The CRA has said that it is “working diligently to update its systems to reflect the currently enacted capital gains inclusion rate of one-half.” It advises those affected to wait until the update is complete in the coming weeks before filing their tax returns.
What’s new for 2024 income taxes
Short-term rentals: One of the big changes this tax season is that starting in January 2024, individuals who rent out residential properties on a short-term basis but do not comply with provincial or municipal registration requirements will not be able to deduct the expenses, according to the CRA’s website.
“The way the law is written is that you have to be compliant every single day, so if you’re not complying for one day, you would have to probate the expenses for one day,” Amjad said.
But the CRA has introduced a one-time exemption exception for 2024, which means that if a short-term rental complies with the bylaws by Dec. 31, 2024, it will be considered compliant for the entire tax year.
Gig workers and contractors: Attention Uber drivers, online tutors and e-commerce sellers: the tax rules for those in the sharing and gig economy are changing this tax season.
The CRA has rolled out new reporting rules for digital platform operators, requiring them to file information returns for reportable sellers on its platforms to the CRA. The filing deadline was Jan. 31, but the CRA has waived penalties for late filings before July 31.
Platform operators are defined as those enabling sellers to generate income through the sale of goods or provision of certain services through any digital software.
In the examples given in the CRA guidance, the reporting rules could apply to e-commerce websites, short- and long-term rental websites, car rental websites, ride-sharing apps and coaching platforms.
“The CRA does have the ability now to cross-check that data against whatever you’re following. Hopefully, taxpayers are already reporting everything as they’re supposed to be,” Amjad said.

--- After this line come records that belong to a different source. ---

Calculated properties

formula; space group; case; theory; remark; result
Sc5Cu2; C2/c; neutral Cu vacancy, 28-atom cell; DFT-r2SCAN; -; "average outward relaxation of the first-neighbor shell around the defect -0.045 Å; maximum atomic displacement in the host lattice 0.759 Å"
orthorhombic Ga3Al3As4Sb2; Pmm2; Ga_Sb^{0} (site 2 of 2), simulation box of 24 atoms; DFT-r2SCAN; -; "average outward relaxation of the first-neighbor shell around the defect -0.090 Å; maximum atomic displacement in the host lattice 0.132 Å"
tetragonal GaB4P4Sb; I-4; V_P^{0}, simulation box of 30 atoms; DFT-r2SCAN; -; "average outward relaxation of the first-neighbor shell around the defect 0.206 Å; maximum atomic displacement in the host lattice 0.684 Å"
trigonal WSi2C3; P3m1; V_C^{0} (next to 4 Si), simulation box of 24 atoms; DFT-r2SCAN; -; "average outward relaxation of the first-neighbor shell around the defect 0.219 Å; maximum atomic displacement in the host lattice 0.625 Å"
monoclinic Sn2Si5C; Pm; Sn_Si^{0} (site 4 of 5), simulation box of 32 atoms; DFT-r2SCAN; -; "average outward relaxation of the first-neighbor shell around the defect 0.310 Å; maximum atomic displacement in the host lattice 0.485 Å"
cubic Nb6NiAu intermetallic; Pm-3; Ni_Nb^{0}, simulation box of 32 atoms; DFT-r2SCAN; -; "average outward relaxation of the first-neighbor shell around the defect -0.027 Å; maximum atomic displacement in the host lattice 0.076 Å"
rhombohedral Ga2Al5As4Sb3; R3m; V_Al^{0} (site 4 of 5), simulation box of 42 atoms; DFT-r2SCAN; -; "average outward relaxation of the first-neighbor shell around the defect -0.007 Å; maximum atomic displacement in the host lattice 0.119 Å"
hexagonal CoFe intermetallic; P-6m2; V_Co^{0}, simulation box of 36 atoms; DFT-r2SCAN; -; "average outward relaxation of the first-neighbor shell around the defect -0.058 Å; maximum atomic displacement in the host lattice 0.079 Å"
trigonal Co2PtCu4Al3 intermetallic; P3m1; V_Co^{0} (11-fold site), simulation box of 30 atoms; DFT-r2SCAN; -; "average outward relaxation of the first-neighbor shell around the defect -0.025 Å; maximum atomic displacement in the host lattice 0.201 Å"
monoclinic magnesium cadmium zinc oxide (MgCd2ZnO4); P2/m; Cd_Zn^{0}, simulation box of 32 atoms; DFT-HSE06; -; "average outward relaxation of the first-neighbor shell around the defect 0.104 Å; maximum atomic displacement in the host lattice 0.109 Å"
orthorhombic niobium germanide (Nb5Ge); Cmmm; V_Nb^{0} (site 2 of 3), simulation box of 24 atoms; DFT-r2SCAN; doubtful: the result may have an error that comes from the set-up or the analysis; average outward relaxation of the first-neighbor shell around the defect -0.015 Å
Zr2ZnSi; Amm2; neutral Zr vacancy (next to 4 Si and 3 Zn), 28-atom cell; DFT-r2SCAN; -; "average outward relaxation of the first-neighbor shell around the defect -0.018 Å; maximum atomic displacement in the host lattice 0.052 Å"
orthorhombic MgLaNO; Pmc2_1; V_O^{0}, simulation box of 32 atoms; DFT-HSE06; doubtful: the result may have an error that comes from the set-up or the analysis; average outward relaxation of the first-neighbor shell around the defect 0.011 Å
tetragonal La2Pd4As3P; P-4m2; V_Pd^{0} (site 2 of 3), simulation box of 40 atoms; DFT-r2SCAN; -; "average outward relaxation of the first-neighbor shell around the defect -0.021 Å; maximum atomic displacement in the host lattice 0.056 Å"
tetragonal LaHf2Ir2 intermetallic; I4/mmm; Hf_La^{0}, simulation box of 25 atoms; DFT-r2SCAN; -; "average outward relaxation of the first-neighbor shell around the defect -0.028 Å; maximum atomic displacement in the host lattice 0.107 Å"
tetragonal Zr2Zn3 intermetallic; P4/mbm; V_Zr^{0}, simulation box of 30 atoms; DFT-r2SCAN; -; "average outward relaxation of the first-neighbor shell around the defect -0.043 Å; maximum atomic displacement in the host lattice 0.384 Å"
tetragonal aluminum titanium tantalum oxide (AlTiTaO6); P4_2nm; V_Al^{0}, simulation box of 36 atoms; DFT-r2SCAN; -; "average outward relaxation of the first-neighbor shell around the defect 0.159 Å; maximum atomic displacement in the host lattice 0.257 Å"
Zr4AuGa; P4/mcc; neutral Ga vacancy, 24-atom cell; DFT-r2SCAN; -; "average outward relaxation of the first-neighbor shell around the defect 0.008 Å; maximum atomic displacement in the host lattice 0.061 Å"
AlSBr; C2/m; neutral S vacancy, 36-atom cell; r²SCAN+D3(BJ); -; "average outward relaxation of the first-neighbor shell around the defect 0.056 Å; maximum atomic displacement in the host lattice 1.079 Å"
monoclinic Ge7Si5; Pm; Si_Ge^{0} (site 7 of 7), simulation box of 24 atoms; DFT-r2SCAN; -; "average outward relaxation of the first-neighbor shell around the defect -0.030 Å; maximum atomic displacement in the host lattice 0.034 Å"
triclinic Si7Ge2Sn5; P1; Si_Sn^{0} (site 3 of 5), simulation box of 42 atoms; DFT-r2SCAN; -; "average outward relaxation of the first-neighbor shell around the defect -0.170 Å; maximum atomic displacement in the host lattice 0.192 Å"
trigonal yttrium scandium nitride (YScN2); P-3m1; V_N^{0} (next to 3 Sc and 3 Y), simulation box of 48 atoms; DFT-r2SCAN; -; "average outward relaxation of the first-neighbor shell around the defect 0.077 Å; maximum atomic displacement in the host lattice 0.098 Å"
triclinic La6Sb2AsTe3; P-1; Te_Sb^{0}, simulation box of 36 atoms; DFT-r2SCAN; -; "average outward relaxation of the first-neighbor shell around the defect 0.042 Å; maximum atomic displacement in the host lattice 0.058 Å"
CaMgP; I4/mmm; neutral Mg vacancy, 30-atom cell; DFT-r2SCAN; -; "average outward relaxation of the first-neighbor shell around the defect -0.121 Å; maximum atomic displacement in the host lattice 0.344 Å"
La2MnPt4Si3; P-4m2; neutral La vacancy, 30-atom cell; DFT-PBEsol; not the ground state; "average outward relaxation of the first-neighbor shell around the defect -0.026 Å; maximum atomic displacement in the host lattice 0.125 Å"
monoclinic ordered Sn0.375Ge0.4375Si0.1875; Pm; Ge_Si^{0} (site 2 of 3), simulation box of 32 atoms; DFT-r2SCAN; -; "average outward relaxation of the first-neighbor shell around the defect 0.042 Å; maximum atomic displacement in the host lattice 0.053 Å"
monoclinic ordered Sn0.0625Ge0.125Si0.8125; Cm; V_Ge^{0} (next to 1 Ge, 2 Si and 1 Sn), simulation box of 32 atoms; DFT-r2SCAN; -; "average outward relaxation of the first-neighbor shell around the defect -0.261 Å; maximum atomic displacement in the host lattice 0.832 Å"
Ta2O5; Cmcm; neutral O vacancy (site 2 of 3), 42-atom cell; DFT-r2SCAN; -; "average outward relaxation of the first-neighbor shell around the defect 0.291 Å; maximum atomic displacement in the host lattice 1.204 Å"
tetragonal cesium zinc fluoride (Cs2ZnF5); P4/mmm; V_Cs^{0}, simulation box of 32 atoms; DFT-r2SCAN; -; "average outward relaxation of the first-neighbor shell around the defect 0.092 Å; maximum atomic displacement in the host lattice 0.223 Å"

Other changes: Other tax changes include an increase to the minimum tax rate and basic exemption threshold of alternative minimum tax, an extension to applying for the Canada child benefit and the child disability benefit after a child’s death, an increase to the homebuyer’s plan withdrawals and an extension of the repayment period. The full list can be accessed through the CRA website.
Tax credits and deductions
A notable change to this year’s tax credits is the charitable donation tax credit, said Ryan Minor, the director of tax at Chartered Professional Accountant Canada.
The federal government is extending the deadline for making donations eligible for tax support in the 2024 tax year until Feb. 28, 2025.
“Because of a postal strike, some smaller charities that rely on mail service were negatively impacted, particularly at the end of the year,” said Minor, adding that the extension will give people extra time to contribute to charities.
Additionally, Minor noted there is a “generous” bump in the lifetime capital gains exemption this year, which will allow small-business owners to avoid taxes on up to $1.25 million in gains from business sales.
After another raging wildfire season, the federal government has increased the amount of tax credit a volunteer firefighter or search and rescue volunteer can claim to $6,000 from $3,000.
When asked about existing tax credits that were often overlooked, Minor highlighted the disability tax credit, saying parents may not know they can also claim credits if their children qualify.